DIRECTIONS
Your answer must be every line of the data that contains "HSEsol".
══ EXTRACTED DATA ══
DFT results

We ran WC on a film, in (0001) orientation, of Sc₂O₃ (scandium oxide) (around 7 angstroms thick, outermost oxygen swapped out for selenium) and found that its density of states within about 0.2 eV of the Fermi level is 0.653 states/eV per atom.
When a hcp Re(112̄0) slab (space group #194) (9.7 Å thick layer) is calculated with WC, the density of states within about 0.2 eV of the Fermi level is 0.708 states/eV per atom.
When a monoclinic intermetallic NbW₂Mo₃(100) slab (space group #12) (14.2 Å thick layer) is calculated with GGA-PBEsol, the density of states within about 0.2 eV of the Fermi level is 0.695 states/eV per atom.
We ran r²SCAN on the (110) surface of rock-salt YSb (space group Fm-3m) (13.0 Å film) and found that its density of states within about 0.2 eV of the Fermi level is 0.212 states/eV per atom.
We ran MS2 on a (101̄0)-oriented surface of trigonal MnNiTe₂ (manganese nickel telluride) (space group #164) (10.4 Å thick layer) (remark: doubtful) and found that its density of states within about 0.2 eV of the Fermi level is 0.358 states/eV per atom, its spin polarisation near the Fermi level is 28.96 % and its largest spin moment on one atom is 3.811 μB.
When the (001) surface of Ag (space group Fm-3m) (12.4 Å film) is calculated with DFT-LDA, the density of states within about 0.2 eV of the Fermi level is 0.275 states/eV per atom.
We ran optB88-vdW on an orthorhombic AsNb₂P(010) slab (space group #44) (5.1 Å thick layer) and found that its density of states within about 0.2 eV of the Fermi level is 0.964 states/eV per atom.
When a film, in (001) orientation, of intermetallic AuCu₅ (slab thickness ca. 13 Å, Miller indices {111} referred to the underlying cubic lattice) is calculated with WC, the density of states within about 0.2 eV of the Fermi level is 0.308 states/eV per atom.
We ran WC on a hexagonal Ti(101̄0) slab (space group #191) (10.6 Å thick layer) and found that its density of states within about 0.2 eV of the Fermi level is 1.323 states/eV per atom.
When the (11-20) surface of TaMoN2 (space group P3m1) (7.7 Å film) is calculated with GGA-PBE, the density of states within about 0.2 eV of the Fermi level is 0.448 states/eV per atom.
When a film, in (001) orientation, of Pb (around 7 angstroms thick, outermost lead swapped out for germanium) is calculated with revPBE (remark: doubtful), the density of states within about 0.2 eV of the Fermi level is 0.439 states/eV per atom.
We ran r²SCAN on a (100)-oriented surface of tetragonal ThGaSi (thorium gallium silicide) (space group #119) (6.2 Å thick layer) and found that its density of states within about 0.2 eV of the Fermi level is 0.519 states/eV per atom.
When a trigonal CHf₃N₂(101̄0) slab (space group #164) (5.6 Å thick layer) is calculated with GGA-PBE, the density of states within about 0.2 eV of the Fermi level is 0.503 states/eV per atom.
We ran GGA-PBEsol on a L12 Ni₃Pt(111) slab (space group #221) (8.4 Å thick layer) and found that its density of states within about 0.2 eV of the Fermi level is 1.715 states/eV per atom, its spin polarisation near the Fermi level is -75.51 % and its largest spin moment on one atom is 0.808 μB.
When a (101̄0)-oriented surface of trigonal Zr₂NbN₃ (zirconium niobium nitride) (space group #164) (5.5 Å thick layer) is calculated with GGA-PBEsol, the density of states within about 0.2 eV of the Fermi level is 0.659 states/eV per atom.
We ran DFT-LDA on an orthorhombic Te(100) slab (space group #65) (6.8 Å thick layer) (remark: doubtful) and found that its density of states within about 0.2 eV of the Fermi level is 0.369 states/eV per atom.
═══
══ EXTRACTED DATA ══
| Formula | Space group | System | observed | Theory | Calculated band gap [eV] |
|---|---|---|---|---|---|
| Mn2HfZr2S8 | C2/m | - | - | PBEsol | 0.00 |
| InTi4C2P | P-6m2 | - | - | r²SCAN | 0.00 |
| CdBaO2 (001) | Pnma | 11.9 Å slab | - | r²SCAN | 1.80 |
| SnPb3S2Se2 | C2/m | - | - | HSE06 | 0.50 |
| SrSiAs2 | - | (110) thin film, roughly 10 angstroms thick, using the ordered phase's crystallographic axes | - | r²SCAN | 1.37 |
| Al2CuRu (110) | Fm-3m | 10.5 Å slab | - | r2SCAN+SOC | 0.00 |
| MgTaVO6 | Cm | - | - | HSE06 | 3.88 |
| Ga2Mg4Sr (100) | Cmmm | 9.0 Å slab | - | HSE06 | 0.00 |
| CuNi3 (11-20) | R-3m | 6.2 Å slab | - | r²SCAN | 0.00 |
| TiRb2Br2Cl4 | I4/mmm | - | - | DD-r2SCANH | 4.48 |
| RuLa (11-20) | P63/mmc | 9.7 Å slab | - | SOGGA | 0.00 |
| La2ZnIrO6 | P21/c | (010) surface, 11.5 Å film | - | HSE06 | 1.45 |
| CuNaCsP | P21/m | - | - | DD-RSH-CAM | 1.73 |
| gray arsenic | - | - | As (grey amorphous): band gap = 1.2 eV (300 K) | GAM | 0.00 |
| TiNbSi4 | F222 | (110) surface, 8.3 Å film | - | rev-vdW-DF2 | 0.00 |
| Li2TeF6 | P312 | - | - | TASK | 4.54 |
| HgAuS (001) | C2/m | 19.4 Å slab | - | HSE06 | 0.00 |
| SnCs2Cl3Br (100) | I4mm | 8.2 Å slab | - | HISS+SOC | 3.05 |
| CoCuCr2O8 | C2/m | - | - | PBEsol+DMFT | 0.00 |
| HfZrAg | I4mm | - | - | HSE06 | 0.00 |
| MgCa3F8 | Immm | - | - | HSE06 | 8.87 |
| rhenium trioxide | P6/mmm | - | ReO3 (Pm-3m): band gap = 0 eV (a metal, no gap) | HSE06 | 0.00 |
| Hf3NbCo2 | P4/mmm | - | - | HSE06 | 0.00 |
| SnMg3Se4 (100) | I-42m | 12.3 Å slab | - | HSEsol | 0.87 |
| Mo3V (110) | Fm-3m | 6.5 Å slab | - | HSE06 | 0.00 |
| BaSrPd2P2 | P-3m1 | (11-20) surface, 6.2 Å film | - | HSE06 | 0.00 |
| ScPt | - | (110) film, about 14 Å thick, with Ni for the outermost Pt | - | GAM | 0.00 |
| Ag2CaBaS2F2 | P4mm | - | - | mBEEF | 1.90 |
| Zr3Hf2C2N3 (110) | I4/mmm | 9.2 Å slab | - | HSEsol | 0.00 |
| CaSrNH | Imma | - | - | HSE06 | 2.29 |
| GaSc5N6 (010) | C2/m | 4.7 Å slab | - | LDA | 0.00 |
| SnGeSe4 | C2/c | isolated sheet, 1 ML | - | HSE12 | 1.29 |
═══
EXERCISE SOLUTION
| SnMg3Se4 (100) | I-42m | 12.3 Å slab | - | HSEsol | 0.87 |
| Zr3Hf2C2N3 (110) | I4/mmm | 9.2 Å slab | - | HSEsol | 0.00 |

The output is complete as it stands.